How to hire Growth Designers?
Before hiring a growth designer, consider the biggest opportunities your product has and how critical it is that you get growth right. The level and type of opportunity will determine who you need on your team.
Designers can have depth in any area of practice — research, visual, motion, visual, branding, etc. Growth belongs in that set.
What makes them Growth Designers:
Drive growth outcomes — they continually seek high-impact work. This may take shape in the form of user research, in new ideas paired with validation plans, or in prioritization discussions.
Balance biz growth and user problems — as designers, they are focused on problem-solving not just for the users. They understand that you can’t solve user pain if your business goes under.
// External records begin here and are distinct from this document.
potassium hydrosulfide (KHS) (#160), (11-20) facet, film thickness 9.8 Å
functional: mBEEF
γ_surf: 0.25 J m-2

nickel molybdate (NiMoO₄) (#63), (110) facet, film thickness 9.4 Å
functional: r2SCAN+rVV10
remark: doubtful: it includes the strain energy of another functional's geometry
γ_surf: 2.40 J m-2

(11-20) Na₂TiTeO₆ surface (#148), film thickness 8.1 Å
functional: LDA
remark: doubtful: it includes the strain energy of another functional's geometry
γ_surf: 1.35 J m-2

(111) antifluorite magnesium silicide surface, film thickness 11.0 Å
functional: LDA
remark: doubtful: it includes the strain energy of another functional's geometry
γ_surf: 0.70 J m-2

(0001) Ga₃Bi surface (#194), film thickness 6.9 Å
functional: r2SCAN
γ_surf: 0.43 J m-2

(110) CaYCu₂Ga₄ surface (#38), film thickness 3.6 Å
functional: PBEsol
γ_surf: 1.18 J m-2

(100) RbLiBr₂ surface (#129), film thickness 10.0 Å
functional: HSE06
γ_surf: 0.14 J m-2

(001) CrPd₅Au₆ surface (#71), film thickness 11.9 Å
functional: PET-OMat-S (machine-learned potential)
remark: not the ground state
γ_surf: 1.16 J m-2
- [TiCl₂(H₂O)₄]²⁺(aq), S = 0 state in an octahedral environment: B3LYP-D4/C-PCM with no outer waters O-H bond distance (most positive H) 0.975 Å, vibrational ZPE 268.5 kJ/mol, titanium coordination number (CN) 6
- [Co(CO₃)(H₂O)₄](aq), distorted octahedral, quartet, ligand bound by 2 O; ligand, in any protonation state: carbonate: B3LYP-D4/C-PCM with no outer waters O-H bond distance (most positive H) 0.971 Å, vibrational ZPE 297.4 kJ/mol, cobalt coordination number (CN) 6
- [NbOF₃(OH)(H₂O)]⁻ anion in water, distorted octahedral, S = 0: B3LYP-D4/C-PCM with no outer waters O-H bond distance (most positive H) 0.971 Å, vibrational ZPE 118.8 kJ/mol, niobium coordination number (CN) 6
- aqueous [Ge(H2SiO4)(OH)4]²⁻, trigonal bipyramidal, singlet, ligand bound by 1 O, protonated at O ×2; ligand, in any protonation state: silicate: B3LYP-D4/C-PCM with no outer waters O-H bond distance (most positive H) 0.968 Å, vibrational ZPE 241.3 kJ/mol, germanium coordination number (CN) 5
- [Zr(NO₂)(OH)₃(H₂O)₂](aq), distorted octahedral, singlet, ligand bound by 1 O; ligand, in any protonation state: nitrite: B3LYP-D4/C-PCM with no outer waters O-H bond distance (most positive H) 0.971 Å, vibrational ZPE 247.0 kJ/mol, zirconium coordination number (CN) 6
- [La(OH)₄(H₂O)]⁻ anion in water, distorted trigonal bipyramidal, singlet: B3LYP-D4/C-PCM with no outer waters O-H bond distance (most positive H) 0.970 Å, vibrational ZPE 169.6 kJ/mol, lanthanum coordination number (CN) 5
- [MoO₂(C₃H₃O₄)₂(H₂O)](aq), distorted octahedral, singlet, ligand bound by 3 carboxyl O, protonated at carboxyl O ×2; ligand, in any protonation state: malonate: B3LYP-D4/C-PCM with no outer waters O-H bond distance (most positive H) 0.979 Å, vibrational ZPE 433.6 kJ/mol, molybdenum coordination number (CN) 6
- aqueous [MoO2(H2O)4]²⁺, distorted octahedral, singlet: B3LYP-D4/C-PCM with no outer waters O-H bond distance (most positive H) 0.976 Å, vibrational ZPE 278.3 kJ/mol, molybdenum coordination number (CN) 6
- aqueous [MoF4(OH)2]²⁻, octahedral, triplet: B3LYP-D4/C-PCM with no outer waters O-H bond distance (most positive H) 0.971 Å, vibrational ZPE 86.1 kJ/mol, molybdenum coordination number (CN) 6
- [Al(H₂NSO₃)(H₂O)₅]²⁺(aq), octahedral, singlet, ligand bound by 1 sulfuryl O; ligand, in any protonation state: sulfamate: B3LYP-D4/C-PCM with no outer waters O-H bond distance (most positive H) 0.973 Å, vibrational ZPE 447.2 kJ/mol, aluminum coordination number (CN) 6
- aqueous [Ni(C2H3N3)(H2O)5]²⁺, octahedral, triplet, ligand bound by 1 ring N, protonated at ring N; ligand, in any protonation state: 1,2,3-triazole: B3LYP-D4/C-PCM with no outer waters (remark: a structure keeps a stray imaginary mode) O-H bond distance (most positive H) 0.971 Å, vibrational ZPE 488.6 kJ/mol, nickel coordination number (CN) 6
- [Sr(NH₂OH)(H₂O)₇]²⁺(aq), dodecahedral, singlet, ligand bound by 1 amine N, protonated at O on N; ligand, in any protonation state: hydroxylamine: B3LYP-D4/C-PCM with no outer waters O-H bond distance (most positive H) 0.971 Å, vibrational ZPE 539.4 kJ/mol, strontium coordination number (CN) 8
- [Hf(H₂O)₈]⁴⁺ in the aqueous phase, square antiprismatic, spin multiplicity 1: B3LYP-D4/C-PCM with no outer waters O-H bond distance (most positive H) 0.972 Å, vibrational ZPE 524.6 kJ/mol, harmonic vibrational wavenumber of the in-phase Hf–ligand stretch 451 cm-1, hafnium coordination number (CN) 8
- aqueous [MoO2(C2H3O2)(C2H4O2)(OH)(H2O)], distorted octahedral, singlet, ligand bound by 2 carboxyl O, protonated at carboxyl O; ligand, in any protonation state: acetate: B3LYP-D4/C-PCM with no outer waters O-H bond distance (most positive H) 0.972 Å, vibrational ZPE 412.8 kJ/mol, molybdenum coordination number (CN) 6
- aqueous [Ce(SO4)2(OH)(H2O)3]⁻, distorted dodecahedral, singlet, ligand bound by 4 sulfuryl O; ligand, in any protonation state: sulfate: B3LYP-D4/C-PCM with no outer waters O-H bond distance (most positive H) 0.971 Å, vibrational ZPE 305.9 kJ/mol, cerium coordination number (CN) 8
- [Fe(NH₃)(OH)(H₂O)₄]²⁺(aq), octahedral, spin multiplicity 6: B3LYP-D4/C-PCM with no outer waters O-H bond distance (most positive H) 0.972 Å, vibrational ZPE 391.5 kJ/mol, iron coordination number (CN) 6
- C₉H₇NO dissolved in water, singlet, protonated at phenolic O; ligand, in any protonation state: 8-hydroxyquinolinate: B3LYP-D4/C-PCM with no outer waters O-H bond distance (most positive H) 0.980 Å, vibrational ZPE 367.7 kJ/mol
- [Hf(C₃H₂O₄)₂(H₂O)₃](aq), distorted pentagonal bipyramidal, singlet, ligand bound by 4 carboxyl O; ligand, in any protonation state: malonate: B3LYP-D4/C-PCM with no outer waters O-H bond distance (most positive H) 0.972 Å, vibrational ZPE 478.7 kJ/mol, hafnium coordination number (CN) 7
- [Ga(C₃H₂O₄)₂(H₂O)₂]⁻ anion in water, octahedral, singlet, ligand bound by 4 carboxyl O; ligand, in any protonation state: malonate: B3LYP-D4/C-PCM with no outer waters O-H bond distance (most positive H) 0.972 Å, vibrational ZPE 419.3 kJ/mol, gallium coordination number (CN) 6
- [RuF₄(H₂O)₂](aq), spin-1 octahedral complex: B3LYP-D4/C-PCM with no outer waters O-H bond distance (most positive H) 0.975 Å, vibrational ZPE 156.3 kJ/mol, ruthenium coordination number (CN) 6
- [As(OH)₂(H₂O)]⁺(aq), three-coordinate pyramidal, singlet: B3LYP-D4/C-PCM with no outer waters O-H bond distance (most positive H) 0.977 Å, vibrational ZPE 137.6 kJ/mol, arsenic coordination number (CN) 3
- aqueous [NiF2(H2O)4]⁺, octahedral, doublet: B3LYP-D4/C-PCM with no outer waters O-H bond distance (most positive H) 0.974 Å, vibrational ZPE 277.4 kJ/mol, nickel coordination number (CN) 6
- [Ta(C₂H₃O₂)₂(OH)₃](aq), distorted pentagonal bipyramidal, singlet, ligand bound by 4 carboxyl O; ligand, in any protonation state: acetate: B3LYP-D4/C-PCM with no outer waters O-H bond distance (most positive H) 0.968 Å, vibrational ZPE 369.9 kJ/mol, tantalum coordination number (CN) 7
- [Pd(OH)₄]²⁻ anion in water, S = 0 state in square-planar geometry: B3LYP-D4/C-PCM with no outer waters O-H bond distance (most positive H) 0.968 Å, vibrational ZPE 130.3 kJ/mol, harmonic vibrational wavenumber of the in-phase Pd–ligand stretch 468 cm-1, palladium coordination number (CN) 4
- [Si(C₃H₂O₄)(OH)₄]²⁻ anion in water, trigonal bipyramidal, singlet, ligand bound by 1 carboxyl O; ligand, in any protonation state: malonate: B3LYP-D4/C-PCM with no outer waters O-H bond distance (most positive H) 0.968 Å, vibrational ZPE 295.2 kJ/mol, silicon coordination number (CN) 5
- [Ga(C₆H₄O₂)₂(H₂O)]⁻ anion in water, trigonal bipyramidal, singlet, ligand bound by 4 phenolic O; ligand, in any protonation state: catecholate: B3LYP-D4/C-PCM with no outer waters O-H bond distance (most positive H) 0.973 Å, vibrational ZPE 521.8 kJ/mol, gallium coordination number (CN) 5
- [AuCl(H₂O)₃]²⁺(aq), S = 0 state in square-planar geometry: B3LYP-D4/C-PCM with no outer waters O-H bond distance (most positive H) 0.982 Å, vibrational ZPE 206.9 kJ/mol, gold coordination number (CN) 4
- [SnCl(OH)(H₂O)₂](aq), disphenoidal, singlet: B3LYP-D4/C-PCM with no outer waters O-H bond distance (most positive H) 0.972 Å, vibrational ZPE 157.4 kJ/mol, tin coordination number (CN) 4
- [InBr(H₂O)₅]²⁺(aq), S = 0 state in an octahedral environment: B3LYP-D4/C-PCM with no outer waters O-H bond distance (most positive H) 0.974 Å, vibrational ZPE 327.6 kJ/mol, indium coordination number (CN) 6
- aqueous [Ga(CH4N2S)(H2O)5]³⁺, octahedral, singlet, ligand bound by 1 S; ligand, in any protonation state: thiourea: B3LYP-D4/C-PCM with no outer waters O-H bond distance (most positive H) 0.975 Å, vibrational ZPE 499.9 kJ/mol, gallium coordination number (CN) 6
- aqueous [Zr(C4H4O6)(H2O)6]²⁺, square antiprismatic, singlet, ligand bound by 1 alcohol O and 1 carboxyl O, protonated at alcohol O and carboxyl O; ligand, in any protonation state: L-tartrate: B3LYP-D4/C-PCM with no outer waters O-H bond distance (most positive H) 0.972 Å, vibrational ZPE 636.8 kJ/mol, zirconium coordination number (CN) 8
- [PbF₂(OH)]⁻ anion in water, three-coordinate pyramidal, singlet: B3LYP-D4/C-PCM with no outer waters O-H bond distance (most positive H) 0.970 Å, vibrational ZPE 35.4 kJ/mol, lead coordination number (CN) 3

They also believe great design is valuable, and they can prove it.
Experiment and de-risk design — through feature-level experiments or with A/B tests. They also have experience and ideas about how much design is enough to ship. Not everything needs validation and sometimes you can over-experiment— they have experience and perspectives on this.
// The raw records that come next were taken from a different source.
[ωB97M-V//ωB97X-D3(BJ)] dissociation of gaseous FeF(CO)₂⁺ into Fe(CO)₂ and F⁺ (remark: not checked against measurements; the double hybrid and the other functionals disagree): 0 K dissociation energy = 15.06 eV
[RPBE//r2SCAN+rVV10] initially bare Si0.5Ge0.5(100), with buckled dimers (p(2×2)), after adsorbing 6.5 HF per nm², removal of one surface atom as GeH2(g), 1.23 nm² cell (remark: not checked against measurements; a rebuilt layer, which a real surface needn't reach; an upper bound; one random arrangement of the alloy): lowest removal energy found among the sites, with any ligands supplied by the surface = 1.93 eV
[scalar-relativistic r2SCAN] an isolated pair of neutral In and Te atoms, lowest electronic state found, the interaction energy over the bare nuclei's repulsion (remark: not checked against measurements): screening function Φ(R = 0.35 Å) = 0.0895, screening function Φ(R = 0.4 Å) = 0.0713, screening function Φ(R = 0.45 Å) = 0.0583, screening function Φ(R = 0.5 Å) = 0.0481, screening function Φ(R = 0.6 Å) = 0.0328, screening function Φ(R = 0.7 Å) = 0.0223
[one-shot HSE06 on r2SCAN+rVV10 orbitals and geometries] isolated HfO₂(110) slab of 5 cation layers cleaved from the bulk polar orthorhombic Pmn21 phase, indexed on a 3.4 × 5.1 × 3.8 Å cell, with 1 HF taken up on each face per 47 Å² cell (remark: this method missed its lab check; sensitive to the arrangement of H; the k-mesh can miss a band edge): IE from the bulk valence band edge (two-face mean) = 8.44 eV
[ωB97M-V/SMD//B3LYP-D4] the first transition state in the aqueous cleavage of the Ge-Ge bond of GeH2F-GeH3 (a cluster model of germanium) by F⁻, 3 further explicit waters, etchant at 1 mol/L, direct path with no adduct; at this point: Ge-F forms, Ge-O forms and Ge-Ge breaks: Wiberg bond index (WBI) for the Ge-Ge bond to the departing group = 0.20, IAO partial charge of the central Ge = 1.21 e, q_IAO(leaving Ge) = -0.37 e
[HSE06 (relaxed in HSE06)] V_O in a-InGaZnO₄ (cooling rate 270 K/ps), mean over samples (remark: a learned potential made the glass; not checked against measurements): macroscopic migration barrier, highest saddle on the easiest long-range path minus deepest-site energy, q = +2 = 1.46 eV
[binary-encounter-Bethe (BEB) theory on Hartree-Fock orbitals with an ωB97M-V threshold] gaseous PMe2(NHtBu), name: (tert-butylamino)dimethylphosphine (remark: not checked against measurements): total electron ionization (EI) cross-section maximum = 22.1 Å², position of the maximum in the electron ionisation cross-section = 73 eV
[RPBE on rescaled r2SCAN geometries] Al (Fm3̄m), cleavage fracture on (100) planes, cut between atomic planes 1.99 Å apart (remark: not checked against measurements): Griffith work of fracture after relaxation in a 1×1 in-plane cell (both fracture surfaces together) = 1.728 J m⁻², unrelaxed cleavage energy (total for both faces) = 1.729 J m⁻², maximum traction under rigid separation (estimated at the r2SCAN peak-traction opening) = 12.3 GPa
[harmonic transition-state theory on optB88-vdW//rev-vdW-DF2] the reaction Al(C2H5)I* → Al(C2H5)* + I* on Al-terminated Al3Ti(110) (remark: the same calculation in rev-vdW-DF2 missed its lab check on barriers): log10(k_f/s⁻¹) at 200 °C = 11.7, log10(k_f/s⁻¹) at 300 °C = 11.8, log10(k_f/s⁻¹) at 400 °C = 11.9, base-10 logarithm of the per-site reverse rate constant in s⁻¹ at 300 °C and unit coverages = 12.6
[PBEsol] polar orthorhombic (Pca21) ZrO2 with Be on 6.25% of the cation sites and compensating vacancies on 3.12% of the O sites, stress-free, one quasi-random Zr30Be2O62 cell, lowest unconstrained path found for polarization reversal in 32 formula units (remark: not checked against measurements): switching barrier E_b = 43.8 meV per formula unit
[r2SCAN+rVV10//rev-vdW-DF2] an adlayer of HCOO on Mo(321), 1.11 nm² cell: average formation energy per adsorbate at a coverage of 10.8 nm⁻², relative to gas-phase H₂O, CH₄ and H₂ = 0.70 eV, average formation energy per adsorbate at a coverage of 11.7 nm⁻², relative to gas-phase H₂O, CH₄ and H₂ = 0.88 eV
[ωB97M(2)//PBE0-D3(BJ)] gas-phase reaction SbH2(nPr) → SbH2 + nPr: BDE_298 = 234.9 kJ mol⁻¹
[HSE06 on r2SCAN geometries] amorphous oxide with a metal composition of In:Ga:Zn = 5:1:6, O atom (bonded to 2 In and 2 Zn at 2.04 to 2.20 Å), defect-free, quenched sample 2 (remark: such values missed their lab check; a learned potential made the glass; the sign means little, as η is near 1): ¹⁷O NMR quadrupolar coupling parameter C_Q = -4.03 MHz
[HSE06] interstitial O in a stack of monoclinic HfO2(010) between W(110) electrodes with 5.6 more O per nm², 9.7 Å from the electrode's outer plane at interface 1, in the monoclinic HfO2, 9.4×10¹³ per cm² (remark: one site in one model): q at E_F of the electrode = -2 e, Bader charge transfer from defect to electrode, in electrons gained by the electrode = -0.83, length of the shortest bond formed by the O atom, with Hf = 2.07 Å, Q_Bader(O) = -1.34 e
[ωB97M-V//r2SCAN+rVV10] amorphous Si₃N₄ surface with 4.3 NH₂ nm⁻² and 4.3 NH nm⁻², reaction N-H* + Hf(NMe2)4 → N-Hf(NMe2)3* + HNMe2 (Hf(NMe2)4 = tetrakis(dimethylamido)hafnium) at a full inhibitor layer of trichloro(propyl)silane (bound by Si(nPr)Cl3 + H* → SiC3H7Cl2* + HCl; 2.6 per nm²), less one molecule per cell,, 1.16 nm² cell (remark: not checked against measurements; its edge-sharing tetrahedra may be unusually reactive; one patch of a glass that a learned potential made; the slab has a lower form): E_TS relative to the separated reactants = 0.31 eV, ΔE‡ (from the adsorbed state) = 1.03 eV, E_TS(inhibited) − E_TS(uninhibited), each at its best site = 1.30 eV, reaction energy from the separated reactants to the adsorbed products = -0.27 eV, net reaction energy with reactants and products at infinite separation = -0.10 eV
[r2SCAN+rVV10] perovskite cell of 4 SrTiO₃ units with co-substitution of 1 Sr by La and 1 Ti by Al, lowest arrangement found, (111) film at -2% biaxial strain, space group P1 (remark: not checked against measurements; for one orientation of the dopants): mean bond distance around Sr = 2.680 Å, shortest Sr bond length = 2.553 Å, effective coordination number of Sr = 11.1, maximum displacement of strontium atoms from their ideal sites = 0.08 Å, mean bond distance around La = 2.636 Å, shortest La bond length = 2.508 Å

Care deeply about the impact of their work — they know a substantial amount about metrics and tracking them. They value getting things into the hands of customers so the impact is clear.
🚨 Common Myth: While growth design may include some marketing work, growth and marketing are not the same thing. Marketing tends to be acquisition focused while growth can happen at any point within the experience.
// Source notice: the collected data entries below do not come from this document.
We ran DFT-r2SCAN on a Ga dopant on a Sn site in A15 SnNb₃ (1 in 8) and found that its a-axis lattice constant is 5.288 Å, its average distance from the impurity site to the 12 nearest atoms is 2.883 Å and its ΔV_atom/V_atom is -0.945 %.

When an As dopant on a Ge site (7-fold site) in Al₆PtY₂Ge₄ [R3̄m] (1 in 16) is calculated with DFT-r2SCAN, the a-axis lattice constant is 4.179 Å, the lattice constant c is 51.37 Å, the average distance from the impurity site to the 7 nearest atoms is 2.804 Å and the ΔV_atom/V_atom is -0.044 %.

Computed values

compound & case & theory & remark & result \\
\hline
CsCl-type NiAl(110) / about 10 Å of melt-quenched W2N / CsCl-type NiAl(110) junction & mean of 3 small samples, listed from the bottom up, close-packed rows parallel & DFT (r2SCAN) & this method missed its lab check; a learned potential made the glass; the film has reacted with the leads & rigid W$_{sep}$ at the weakest rigid cut 3.30 J/m^2; relaxed work of separation at the weakest rigid cut 2.49 J/m^2 \\
melt-quenched W$_{2}$C interlayer about 10 Å thick between bcc Mo(110) electrodes & the lowest in energy of 3 small samples, listed from the bottom up, close-packed rows parallel & DFT (r2SCAN) & this method missed its lab check; a learned potential made the glass; the film has reacted with the leads & rigid W$_{sep}$ at the weakest rigid cut 5.83 J/m^2; relaxed work of separation at the weakest rigid cut 4.77 J/m^2; rigid work of separation between the lower Mo and the W$_{2}$C 6.76 J/m^2; rigid W$_{sep}$ at the W$_{2}$C/upper Mo interface 6.66 J/m^2 \\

How growth design fits in a team
If you’re looking to leverage growth design, here are a few ways you might go about it.
1. Empower every designer to work on growth
Build growth expertise across disciplines by training everyone on growth. Then, all teams can work on growth initiatives or at least de-risk their more innovative ideas.
Pros
Higher potential for results with more people contributing.
More informed questioning of opportunities and execution.
Easier to strengthen and systematize growth practices.
Cons
Time-consuming to train everyone.
May cause a fractured user experience if all teams run with growth ideas (though it’s unlikely everyone in your company will take to growth at equal levels of enthusiasm).
May not make sense for every team (e.g. if there are not that many opportunities).
2. Add designers to the growth team(s)
For teams that have one or more teams focused on growth initiatives, hiring designers with growth as a specialization makes sense. In job descriptions, this is often listed as Product Designer (Growth), Growth Product Designer, or Growth Designer.
Pros
Faster to get results.
Build on existing experience rather than starting from scratch.
Easier to ensure designers want to be doing growth work (rather than “forcing” everyone to).
Cons
Growth Design can become cut off from the cohesive product experience thinking.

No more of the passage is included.